Writing on Bestoink Dooley, Atlanta TV's chiller movie host of the '60s, I mentioned his own celluloid opus, "The Legend of Blood Mountain," aka "Demon Hunter," aka "Monster Mountain." The 1965 horror is padded with dull, uneventful chase and inconsequential footage, which I can verify from my age 13 viewing.
Dave Sindelar at SciFilm reviews the Bestoink blockblister:
He eats cookies and drinks milk in bed while listening to an Easy Listening radio station. We have an extended sequence in this movie where he does this....
We see lots of scenes of Bestoink walking. We see lots of scenes of Bestoink driving....
The legend of Blood Mountain is that when a bloodstain appears on the mountain, the monster is loose. He tears the hearts out of his victims and drinks their blood. Bestoink is too fast for him, though....
I lost 65 minutes of my life today.
Lacking even lackluster, the film is credited to writer Bob Corley. If my memory remains the sparkly marvel we all cherish, Corley was also the frontman of the short-lived "World's Worst Movie" series, which was broadcast in the Atlanta market, Saturday late nights on Channel 11, circa 1966.
After scripting "The Legend of Blood Mountain," he was a certifiable expert on sorry cinema, no doubt.
Corley shared a schlock flick with the viewers each week, presenting himself (unknowingly) as a bad motion picture director, complete with the obligatory directorial accoutrements of jodhpurs and beret and megaphone.
The premise of this series had him searching high and low for the "World's Worst Movie." So, where better to look than in Channel 11's library?
That's the truth! I've laughed at that dig at the station for 40 years. Channel 11 was textbook awful in those days. I'm amazed Corley's putdowns were allowed on their air.

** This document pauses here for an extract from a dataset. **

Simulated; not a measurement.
{"material": "amorphous SiO₂/largely crystalline HfO₂ with an oxide layer of 50% U and 50% Zr", "family": "dipole layers between amorphous silica and largely crystalline hafnia", "design": {"dopant": "U", "codopant": "Zr", "share": 50}, "added_cations_1e14_per_cm2": {"U": 3.63, "Zr": 3.63}, "method": "Learned potentials made this structure. NEP89 quenched the two films, and PET-MAD relaxed them, and then, with every mass set to 25 u, melted the middle of the stack at 5000 K, held it at 3200 K for 4.5 ps, cooled it to 1400 K in 9 ps and then to 100 K, and relaxed it. r²SCAN at 500 eV (PAW, Γ point, dipole correction) then relaxed it for up to 12 steps, towards 0.12 eV/Å. Atoms tagged 0 stayed where the potentials put them, and those tagged 2 moved as one body. The undoped stacks' and crystalline oxides' values were calculated beforehand in the DFT code, with the same PAW files. A threshold shift is the vacuum step of a blank, which is the same stack with a layer of HfO₂, less this stack's.", "check_against_measurements": "This method missed its check: for six elements, differences between mean shifts were 0.32 V off, where 0.25 was allowed and predicting no change gives 0.44. That supports a large change's direction, and not its size. The other quantities are unchecked. No measured shift was compared for U. No measured shift was compared for Zr.", "limits": "There is no silicon channel, gate metal or fixed charge, and the layer was put at the interface by hand. The potentials have no explicit long-range electrostatics. PET-MAD's energies favour large dipoles more than r²SCAN's do, so it probably exaggerates differences between layers. The slab's free faces can set its gap. The melt's height is fixed by an assumed volume for each oxide, which the added thickness mostly repeats.", "note": "This is one small glass. Its step scatters from glass to glass by 0.6 to 1.2 V, depending on the layer, so only the mean of many is a prediction. A state's shares are as the DFT code divides it among the atoms, and another division would give other shares.", "zero_of_the_shifts": "The blank only adds HfO₂ to HfO₂, which should shift nothing, yet its vacuum step lies 0.26 ± 0.05 V from that of the stack with no layer, for an unknown cause. So the zero of these shifts is unsure by about that much, and those from the blank were mostly more negative than the measured ones. This layer's mean shift is negative from the blank and positive from the stack with no layer, so the calculation doesn't show which way it moves a threshold.", "threshold_shift_of_all_cells_V": {"mean": -0.184, "standard_error": 0.067, "cells": 123, "mean_from_the_stack_with_no_layer": 0.084}, "r2SCAN": {"vacuum_step_hafnia_less_silica_eV": -0.669, "slab_gap_eV": 1.378, "highest_filled_state_shares": {"Si": 0.0, "O": 0.95, "Hf": 0.05, "U": 0.0, "Zr": 0.0}, "lowest_empty_state_shares": {"Si": 0.0, "O": 0.11, "Hf": 0.0, "U": 0.89, "Zr": 0.0}, "threshold_shift_V": -0.292, "largest_force_left_eV_per_angstrom": 0.102, "dopants": {"U": {"effective_coordination_number": 4.3, "oxygen_bond_angstrom": 2.008, "share_of_its_oxygens_on_Si": 0.21, "share_of_its_oxygens_on_Hf": 0.47}, "Zr": {"effective_coordination_number": 5.83, "oxygen_bond_angstrom": 2.106, "share_of_its_oxygens_on_Si": 0.09, "share_of_its_oxygens_on_Hf": 0.68}}, "Si_O_Si_bridges": 45, "oxygens_on_one_Si": 6, "O_O_bonds": 0}, "structure_from_the_learned_potentials": {"cell_angstrom": [10.5, 10.5, 30.0], "elements": "Si O Si O O Si Si O Si O O O O Si O Si O O O O Si O Si O O Si Si Si O O O O Si O O Si O O O Si O O O Si O Si O O O O O O O Si Si O O O O O O O Si Si Si O Si O O Si O O Hf Hf Hf Hf Hf O O O Hf Hf O Hf Hf O O O O O O Hf O O O O O O Hf Hf O Hf O O O O O O Hf O O O Hf O Hf O Hf Hf O O O O O Hf O Hf O O O O O Hf Hf O Hf Hf O O O O O O O O O O O U Zr O O O U O Zr O Zr O O O Zr O O O O O O O O O U U", "tags": "1111001010010000000001011110000101010010101000101011001100011111111100112221222221112211211212121111121211121212221211212212121212211221211121221111111111111111111111111111", "positions_angstrom": [[7.045, 4.773, 9.175], [5.273, 2.162, 11.886], [1.335, 1.565, 11.344], [9.389, 4.438, 20.697], [0.617, 8.298, 5.862], [5.634, 7.336, 8.543], [5.357, 3.748, 11.472], [6.863, 6.361, 8.992], [10.35, 7.734, 11.289], [8.092, 10.269, 7.939], [0.619, 5.64, 5.998], [4.909, 7.868, 9.869], [3.835, 1.949, 5.372], [0.667, 4.243, 6.828], [4.625, 6.351, 7.717], [8.202, 0.136, 6.344], [4.425, 3.103, 7.613], [7.179, 9.641, 5.532], [0.771, 4.534, 8.426], [8.822, 2.155, 8.573], [4.677, 1.736, 8.452], [5.766, 4.039, 9.899], [8.435, 2.931, 7.206], [2.535, 9.068, 9.942], [6.602, 4.394, 12.292], [2.328, 4.542, 11.518], [4.162, 1.158, 11.265], [1.352, 7.004, 6.458], [7.817, 1.752, 6.221], [5.42, 7.312, 5.371], [9.778, 3.491, 6.506], [10.413, 9.065, 10.364], [3.579, 0.453, 6.015], [8.643, 2.762, 11.787], [2.006, 3.444, 6.395], [3.928, 8.78, 10.763], [9.753, 10.49, 5.864], [1.272, 7.04, 8.092], [1.867, 2.826, 14.437], [5.799, 8.831, 5.937], [4.734, 10.173, 11.041], [2.869, 7.014, 5.91], [1.521, 3.158, 11.172], [7.788, 0.97, 8.987], [6.238, 1.427, 8.776], [0.658, 9.84, 6.36], [8.266, 4.711, 10.231], [2.009, 0.063, 5.805], [10.414, 6.475, 10.265], [0.725, 9.852, 7.969], [8.191, 0.562, 10.516], [9.162, 7.593, 12.401], [3.978, 0.544, 7.593], [3.627, 3.347, 6.218], [8.987, 6.476, 13.598], [1.219, 0.855, 9.899], [5.976, 8.555, 7.53], [4.214, 4.76, 5.619], [7.401, 4.099, 7.729], [3.716, 8.107, 12.227], [9.113, 5.063, 12.776], [3.849, 1.842, 9.825], [8.146, 4.255, 11.777], [1.055, 5.906, 9.253], [8.854, 1.18, 11.893], [3.914, 4.364, 11.823], [1.121, 9.792, 9.526], [10.155, 6.226, 14.753], [4.566, 9.791, 5.454], [4.319, 6.324, 6.114], [5.794, 7.705, 16.51], [2.297, 5.542, 10.224], [6.921, 4.494, 23.098], [9.508, 2.74, 24.196], [4.258, 9.743, 24.189], [2.517, 4.511, 19.051], [9.51, 9.74, 24.194], [8.361, 0.994, 24.622], [5.512, 6.241, 22.613], [2.79, 6.242, 22.809], [1.674, 4.493, 23.1], [5.436, 6.286, 20.478], [6.167, 3.464, 18.698], [2.608, 1.333, 18.265], [9.507, 6.239, 24.196], [5.552, 4.496, 24.573], [9.458, 8.087, 20.682], [1.432, 4.514, 20.936], [0.301, 7.995, 24.562], [1.028, 7.947, 17.26], [8.465, 4.943, 17.074], [1.674, 7.994, 23.092], [8.804, 7.716, 16.882], [8.36, 4.493, 24.624], [4.001, 7.572, 20.289], [0.301, 4.489, 24.57], [2.673, 6.203, 14.889], [1.319, 1.051, 21.038], [7.854, 0.867, 19.123], [2.531, 7.97, 19.113], [4.129, 1.11, 16.825], [6.923, 7.988, 23.094], [1.213, 0.564, 16.827], [2.787, 2.745, 22.812], [9.352, 0.888, 20.642], [3.691, 8.513, 15.269], [6.85, 9.559, 18.614], [0.263, 2.735, 22.614], [10.459, 2.632, 20.503], [8.042, 6.239, 22.802], [6.808, 7.756, 20.94], [5.508, 2.751, 22.613], [6.924, 0.993, 23.094], [2.787, 9.744, 22.801], [0.216, 9.849, 20.51], [5.55, 0.995, 24.561], [4.087, 6.546, 16.231], [5.296, 2.808, 20.476], [8.361, 7.986, 24.622], [1.172, 6.136, 18.951], [8.036, 2.745, 22.808], [3.111, 7.997, 24.619], [8.865, 2.671, 18.93], [4.258, 2.745, 24.199], [1.428, 7.956, 20.878], [1.672, 0.993, 23.095], [6.421, 10.266, 15.365], [3.111, 0.992, 24.62], [4.121, 4.59, 20.257], [0.26, 9.744, 22.609], [5.552, 7.994, 24.565], [7.957, 4.478, 19.175], [7.198, 6.284, 16.297], [3.11, 4.496, 24.629], [4.259, 6.244, 24.198], [10.497, 6.207, 20.618], [5.51, 9.739, 22.606], [6.676, 6.307, 18.775], [6.353, 2.725, 15.18], [6.702, 4.522, 20.938], [0.266, 6.238, 22.615], [1.295, 2.775, 18.946], [0.301, 0.988, 24.568], [8.034, 9.74, 22.812], [1.542, 5.13, 12.783], [8.13, 0.696, 13.234], [0.846, 4.648, 16.582], [0.654, 4.17, 14.551], [5.352, 2.864, 16.9], [1.721, 9.891, 19.069], [4.045, 9.207, 18.031], [9.427, 9.785, 18.734], [10.432, 9.572, 16.752], [3.378, 6.279, 18.005], [10.26, 6.179, 17.222], [6.717, 1.332, 17.426], [7.92, 1.599, 15.008], [9.46, 2.975, 14.82], [3.936, 1.634, 19.714], [0.871, 8.986, 14.768], [7.956, 8.003, 19.304], [3.419, 3.357, 17.646], [7.607, 6.593, 14.387], [6.696, 1.325, 20.683], [10.488, 1.064, 12.101], [9.188, 6.237, 19.026], [2.728, 1.024, 12.052], [9.051, 0.307, 16.19], [1.157, 7.824, 12.25], [5.483, 5.108, 16.215], [2.354, 8.071, 13.845], [5.398, 9.842, 16.844]]}, "structure_after_r2SCAN": {"cell_angstrom": [10.5, 10.5, 30.0], "elements": "Si O Si O O Si Si O Si O O O O Si O Si O O O O Si O Si O O Si Si Si O O O O Si O O Si O O O Si O O O Si O Si O O O O O O O Si Si O O O O O O O Si Si Si O Si O O Si O O Hf Hf Hf Hf Hf O O O Hf Hf O Hf Hf O O O O O O Hf O O O O O O Hf Hf O Hf O O O O O O Hf O O O Hf O Hf O Hf Hf O O O O O Hf O Hf O O O O O Hf Hf O Hf Hf O O O O O O O O O O O U Zr O O O U O Zr O Zr O O O Zr O O O O O O O O O U U", "tags": "1111001010010000000001011110000101010010101000101011001100011111111100112221222221112211211212121111121211121212221211212212121212211221211121221111111111111111111111111111", "positions_angstrom": [[7.063, 4.774, 9.18], [5.301, 2.204, 11.894], [1.387, 1.634, 11.277], [9.746, 4.678, 20.487], [0.617, 8.298, 5.862], [5.634, 7.336, 8.543], [5.376, 3.788, 11.473], [6.863, 6.361, 8.992], [10.344, 7.78, 11.193], [8.092, 10.269, 7.939], [0.619, 5.64, 5.998], [4.916, 7.89, 9.868], [3.835, 1.949, 5.372], [0.667, 4.243, 6.828], [4.625, 6.351, 7.717], [8.202, 0.136, 6.344], [4.425, 3.103, 7.613], [7.179, 9.641, 5.532], [0.771, 4.534, 8.426], [8.822, 2.155, 8.573], [4.677, 1.736, 8.452], [5.785, 4.042, 9.899], [8.435, 2.931, 7.206], [2.556, 9.09, 9.926], [6.584, 4.505, 12.288], [2.371, 4.587, 11.431], [4.191, 1.196, 11.272], [1.352, 7.004, 6.458], [7.817, 1.752, 6.221], [5.42, 7.312, 5.371], [9.778, 3.491, 6.506], [10.426, 9.126, 10.316], [3.579, 0.453, 6.015], [8.576, 2.808, 11.926], [2.006, 3.444, 6.395], [3.941, 8.81, 10.763], [9.753, 10.49, 5.864], [1.272, 7.04, 8.092], [1.834, 2.95, 14.216], [5.799, 8.831, 5.937], [4.744, 10.205, 11.043], [2.869, 7.014, 5.91], [1.568, 3.22, 11.061], [7.788, 0.97, 8.987], [6.238, 1.427, 8.776], [0.658, 9.84, 6.36], [8.282, 4.699, 10.249], [2.009, 0.063, 5.805], [10.405, 6.488, 10.218], [0.725, 9.852, 7.969], [8.193, 0.619, 10.525], [9.129, 7.684, 12.264], [3.978, 0.544, 7.593], [3.627, 3.347, 6.218], [9.039, 6.65, 13.523], [1.284, 0.896, 9.847], [5.976, 8.555, 7.53], [4.214, 4.76, 5.619], [7.401, 4.099, 7.729], [3.681, 8.177, 12.233], [9.098, 5.161, 12.815], [3.873, 1.871, 9.83], [8.132, 4.316, 11.815], [1.06, 5.912, 9.23], [8.887, 1.228, 11.886], [3.931, 4.405, 11.805], [1.16, 9.831, 9.504], [10.337, 6.501, 14.575], [4.566, 9.791, 5.454], [4.319, 6.324, 6.114], [5.856, 7.945, 16.362], [2.343, 5.603, 10.161], [7.291, 4.771, 22.864], [9.878, 3.018, 23.963], [4.628, 10.02, 23.956], [2.839, 4.775, 18.817], [9.881, 10.018, 23.96], [8.732, 1.271, 24.388], [5.882, 6.519, 22.38], [3.16, 6.52, 22.575], [2.045, 4.771, 22.867], [5.784, 6.561, 20.262], [6.557, 3.64, 18.473], [2.958, 1.58, 18.028], [9.878, 6.517, 23.962], [5.922, 4.774, 24.339], [9.802, 8.341, 20.486], [1.795, 4.787, 20.686], [0.672, 8.273, 24.329], [1.326, 8.15, 16.902], [8.741, 5.207, 16.885], [2.045, 8.271, 22.859], [9.013, 7.976, 16.818], [8.73, 4.771, 24.391], [4.332, 7.796, 19.949], [0.671, 4.766, 24.337], [2.852, 6.172, 14.672], [1.686, 1.284, 20.761], [8.214, 1.168, 18.895], [2.828, 8.23, 18.846], [4.482, 1.378, 16.575], [7.294, 8.266, 22.861], [1.62, 0.902, 16.499], [3.158, 3.023, 22.579], [9.682, 1.186, 20.437], [3.652, 8.52, 15.127], [7.079, 9.842, 18.411], [0.633, 3.013, 22.381], [10.835, 2.892, 20.283], [8.412, 6.517, 22.569], [7.142, 8.029, 20.696], [5.879, 3.029, 22.38], [7.295, 1.271, 22.861], [3.157, 10.022, 22.568], [0.495, 10.117, 20.303], [5.921, 1.272, 24.328], [4.319, 6.632, 15.968], [5.645, 3.074, 20.264], [8.732, 8.264, 24.388], [1.455, 6.406, 18.709], [8.407, 3.022, 22.574], [3.481, 8.274, 24.386], [9.247, 2.93, 18.685], [4.628, 3.022, 23.965], [1.79, 8.256, 20.612], [2.042, 1.27, 22.861], [6.707, 10.32, 15.224], [3.481, 1.269, 24.387], [4.487, 4.849, 19.96], [0.63, 10.022, 22.375], [5.922, 8.271, 24.332], [8.304, 4.702, 18.982], [7.408, 6.604, 16.324], [3.481, 4.774, 24.396], [4.63, 6.521, 23.965], [10.828, 6.46, 20.409], [5.88, 10.016, 22.372], [6.983, 6.574, 18.526], [6.528, 2.892, 14.908], [7.045, 4.794, 20.694], [0.637, 6.516, 22.382], [1.658, 3.024, 18.715], [0.672, 1.266, 24.335], [8.404, 10.018, 22.579], [1.54, 5.197, 12.664], [8.286, 0.634, 13.238], [1.024, 4.858, 16.39], [0.648, 4.293, 14.412], [5.66, 3.161, 16.672], [1.798, 10.121, 18.665], [4.186, 9.678, 17.915], [9.637, 10.045, 18.578], [10.856, 9.914, 16.62], [3.619, 6.524, 17.733], [10.506, 6.434, 17.043], [7.109, 1.565, 17.074], [8.029, 1.66, 14.948], [9.569, 3.06, 14.738], [4.313, 1.905, 19.436], [1.02, 9.372, 14.538], [8.316, 8.3, 19.094], [3.724, 3.627, 17.372], [7.727, 6.858, 14.38], [7.057, 1.604, 20.441], [10.523, 1.188, 12.013], [9.477, 6.487, 18.865], [2.749, 1.107, 12.035], [9.458, 0.604, 16.138], [1.132, 7.836, 12.182], [5.793, 5.29, 16.078], [2.271, 7.997, 13.819], [5.676, 10.101, 16.752]]}, "run_times": ["melt and quench of 2 cells with the learned potential PET-MAD, 64 runs (172 atoms): 4,223 to 6,069 s each on 4 vCPUs (AMD EPYC).", "r²SCAN relaxation, 127 runs (172 atoms): 439 to 5,403 s each on 16 vCPUs (AMD EPYC, Intel Xeon).", "HSE06 single point, 4 runs (172 atoms): 706 to 1,193 s each on 16 vCPUs (AMD EPYC, Intel Xeon)."]}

In wrap-arounds and interstitial segments during the feature attractions, Corley insulted the movies. As ramshackle as the dozen or so episodes were, the concept made a major impression on me. I always thought "World's Worst Movie" was a terrific idea, long before "Mystery Science Theatre 3000" came along.
I believe this series unspooled my first viewing of Roger Corman's "A Bucket of Blood," a guilty pleasure, with The Great Dick Miller. In fact, I know it is, because there's a shot in a nightclub where over-the-hill fat cats are chatting up young party babes sitting much too close. Corley recapped the scene and mentioned how heartwarming it was to see the loving fathers escort their young daughters out for an evening on the town.
Corley remains notorious in some Atlanta circles (mainly mine) for a third project. He was the creative genius behind "The Tubby and Lester Show," a massive rip-off of the Laurel and Hardy personas, down to their costumes and weighty extremes. Tubby and Lester anchored a weekday morning children's series on Channel 11 from 7 to 8 (maybe longer). Between cartoons, they would (dis)grace us with their slipshod slapstick comedy.
Almost always, the Tubby and Lester sketches were mangled to a recording of Henry Mancini's "Baby Elephant Walk," from "Hatari!" Since the sketches stretched far too long, the "Baby Elephant Walk" music would finish and fade to silence mid-scenes. So, after some dead air, the TV control room routinely restarted the same recording as T & L bumbled on.
During my first year or two in high school, I manned -- um, boy-ed the Audio-Visual Room in the student library each morning before classes. There, I watched "Tubby and Lester" religiously.
I was praying I was funnier.
The team brought a new dimension to "lame."
To this day, I cannot watch "Hatari!" without thinking of Tubby and Lester.
Thanks to them, I am scarred for life.
I suffer chronic whiplash at the sight of pie.
You'll never see my necktie and a large scissors in the same glimpse.
When my wife strolls aimlessly with a 12-foot plank and a can of paint, I flee.